A little bit about how The Orphanmaster came to be: For years I have written nonfiction. Never a novel. If I ever thought about writing fiction, I pushed it out of my head, saying, That’s not me, that’s not something I could ever do.

I began to think of myself as a writer when I was small, and experimented with different forms, getting a Masters of Fine Arts in Poetry before turning to the world of facts, of reality, of history and biography, of nonfiction. Which I love.

A few years ago I wrote a book like that, a work of colonial history that featured a strong, determined woman in 1660s New Amsterdam. Margaret Hardenbroeck worked brilliantly in the fur trade, She was so driven that by the time she died she was the richest woman in New York.

I enjoyed writing about that era, when fur was king, and when Manhattan featured a fluid, uneasy mix of peoples—eighteen languages spoken on the street! A threshold time, just before the British invasion, brutal and exciting at once. But I was frustrated by the paltry amount of personal information I could get about Margaret. I wanted to go deeper.

The Orphanmaster’s central character, Blandine van Couvering, came out of that desire. Creating the fictional persona of Blandine, I could write around the gaps of history, fill in the psychological spaces of my character. I could deepen and enlarge upon the strength and intelligence of this real woman, plumb her soul, discover her sense of humor. And give her the wardrobe she deserved.

──────────────────────────────

=== Problem requirements ===
Using the text about how The Orphanmaster came to be, answer the following:
(a) In what subject did the writer get a Masters of Fine Arts?
(b) In which trade did Margaret Hardenbroeck work?
(c) What is the name of the central character of The Orphanmaster?

=== Records shown ===

──────────────────────────────

Estimates, from a fitted model

For each compound: ML-estimated rigidity modulus [GPa]; ML-estimated Debye temperature [K]; ML-estimated volume modulus [GPa]; ML-estimated formation enthalpy [eV per atom]; ML-estimated highest phonon frequency [cm⁻¹]
Cu-Ag compound Cu0.1Ag0.9, 33.5 235 110 0.02 180
Sn0.15TeGe0.85, 18.1 201 35 -0.23 150
B2GeV5, 156 676 220 -0.65 660
Ta4NbB6, 218 598 300 -0.8 740
sodium neodymium oxide NaNdO2, 49.1 401 90 -3.0 450
scandium barium gallium oxide Sc2BaGa2O7, 63 474 120 -3.1 790
silver magnesium tin sulfide Ag2MgSnS4, 15.8 226 51 -0.65 370
zirconium yttrium oxide Zr0.9Y0.1O1.971, 81 546 180 -3.8 740
Al-Co-Rh-W compound Al0.8Co6.12Rh0.2W0.88, 104 460 210 -0.11 310
zinc gallium fluoride Zn3Ga2F12, 38.1 411 78 -2.8 620
O14P4SrZn3, 38.6 454 74 -2.5 1200
cesium barium fluoride CsBaF3, 16.1 220 37 -3.6 270
Ba(HS)2, 10.4 203 21 -1.1 2700
As3GaTe3, 19.3 198 30 -0.18 240
Ba0.92Ni4Sb10.62Sn1.38, 42.8 254 77 -0.31 220
Ba0.92Ni4Sb7.37Sn4.63, 43.3 264 80 -0.30 210
Ba0.92Ni4Sb5.64Sn6.36 (Im-3), 44.0 265 80 -0.32 200
MgPbF4 (P21), 29.0 304 60 -3.1 480
barium magnesium selenide BaMgSe2, 23.2 232 43 -1.9 270
Na3LaMg3I3Cl9, 10.2 200 21 -2.0 340
iron gallium fluoride Fe0.25Ga0.75F3, 42.0 442 55 -2.8 670
lanthanum cobalt oxide La3Co5O12, 63 434 150 -2.3 700
BaHfSi2S7, 19.4 260 37 -1.4 600
F6GaNa3, 25.7 412 48 -3.1 580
Output of a DFT surrogate for possibly hypothetical materials (not first-principles results).

compound	space group	method	DOS(E$_{F}$) [per eV per atom]
SbGe$_{7}$	No. 215	ML-r²SCAN+rVV10	0.176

Estimates from a network trained on simulations for possibly hypothetical materials

Ag2InAlTe4 (P2_1/m, no. 11); ML-r2SCAN and r2SCAN+rVV10; static relative permittivity 11.0
MgI2 (P-3m1, no. 164), (0001) slab, from the bulk band edges; ML-r2SCAN+U+rVV10; valence band maximum below the vacuum level 6.63 eV
SrHfO3(001) [Pnma]/BeTe(110) [F-43m] interface; ML-r2SCAN+rVV10 (remark: this method failed a lab check); work of interfacial separation 1.72 J m⁻²
Zn2SeS (Pnma, no. 62); ML-DFT-r2SCAN; bulk elastic modulus 67 GPa
Mn2GaSi (P6mm, no. 183); ML-DFT-r2SCAN; shear modulus G 81 GPa
Li2Nb15Ga6Si4 (R-3m); ML-DFT-r2SCAN; Drude plasma frequency 2.42 eV
glassy GaBiSbSe (atomic ratio Ga:Bi:Sb:Se = 55:13:4:28); ML-r2SCAN+rVV10 (remark: a learned potential made the glass); E-modulus 51.5 GPa
CdC5ONH5Cl2 (C2/c, no. 15); ML-r2SCAN+rVV10; hole mass 3.8 m0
# Surrogate-model predictions for materials that may not exist

| formula | symmetry | case | method | remark | result |
|---|---|---|---|---|---|
| junction between AlSb₀.₄₃₇₅As₀.₅₆₂₅ and Cd₀.₁₂₅Mg₀.₈₇₅S₀.₆₂₅Se₀.₃₇₅ (substrate: InP(001)) | - | - | ML-HSE06 with spin–orbit coupling | this method failed a lab check | band offset VBM(AlAs₀.₅₆₂₅Sb₀.₄₃₇₅) − VBM(Cd₀.₁₂₅Mg₀.₈₇₅S₀.₆₂₅Se₀.₃₇₅) 2.04 eV |
| orthorhombic ZrNbMn intermetallic | Imma, #74 | (0 1 1) surface plane | ML-r2SCAN meta-GGA | - | work function Φ 3.31 eV |
| tetragonal VO₂F | P4₂/m, #84 | - | ML-r2SCAN meta-GGA | - | electronic part of the relative permittivity at the r²SCAN level 4.21 |
| CsCdInAgTeI3 | P3m1 | - | ML-r2SCAN+rVV10 | - | CBM effective mass 0.42 m0 |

Crystal; Space group; Method; Remark; Net magnetic moment [μB per atom]
Fe2PdSn; P21/m; ML-DFT-r2SCAN; -; 1.422
Li2YBiO6; Pbcm; ML-DFT-r2SCAN; -; 0.000
monoclinic Cu2Si2O5; C2; ML-r2SCAN+U; -; 0.000
NdVO4; I41/amd; ML-DFT-HSE06; 4f moments left out; 0.000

# Learned estimates of DFT results for known or invented materials (not simulated directly)

## Si₀.₂₁₈₇₅Ge₀.₆₅₆₂₅Sn₀.₁₂₅/AlP interface grown on GaAs(001)
ML-HSE06 + spin-orbit coupling results
remark: this method failed a lab check
Ev(Si₀.₂₁₈₇₅Ge₀.₆₅₆₂₅Sn₀.₁₂₅) - Ev(AlP): 1.59 eV

## Zn₀.₈₁₂₅Cd₀.₁₈₇₅S/Ga₀.₂₅Al₀.₇₅P₀.₈₁₂₅Sb₀.₁₈₇₅ interface grown on In₀.₃₁₂₅Ga₀.₆₈₇₅P(001)
ML-HSE06 + spin-orbit coupling results
remark: this method failed a lab check
Ev(Zn₀.₈₁₂₅Cd₀.₁₈₇₅S) - Ev(Ga₀.₂₅Al₀.₇₅P₀.₈₁₂₅Sb₀.₁₈₇₅): -1.21 eV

Surrogate-model predictions for real and hypothetical materials (not first-principles results)

Calculations on LaGa2 on top of Si (111) with ML-r2SCAN yield an interface energy of 0.48 J/m².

Formula, Space group, Theory, Hole eff. mass [m_0]
K2AsHF6, P1, ML-r²SCAN, 8.2
Fr2GeB4O9, P-1, ML-r²SCAN, 14.5
Tl2Hf(AlO3)2, C2, ML-r²SCAN+rVV10, 1.62
Na2CaNiF6, P21/c, ML-r²SCAN+U, 23.6
C12HNF10, C2, ML-r²SCAN+rVV10, 8.0
Cs2BeAs2, Cmcm, ML-r²SCAN+rVV10, 0.93
CsSrRhF6, Imma, ML-r²SCAN, 5.2
CsNa2Ag3Sb2, R-3m, ML-r²SCAN+rVV10, 0.40
CaZn4S5, P2/c, ML-r²SCAN+rVV10, 1.10
Cs4PbO4, P-1, ML-r²SCAN, 9.3
Cs2LiBiF6, Fm-3m, ML-r²SCAN, 3.5
Pt2TiSe6, C2/m, ML-r²SCAN+rVV10, 0.65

──────────────────────────────

=== Exercise result ===
(a) Poetry
(b) The fur trade
(c) Blandine van Couvering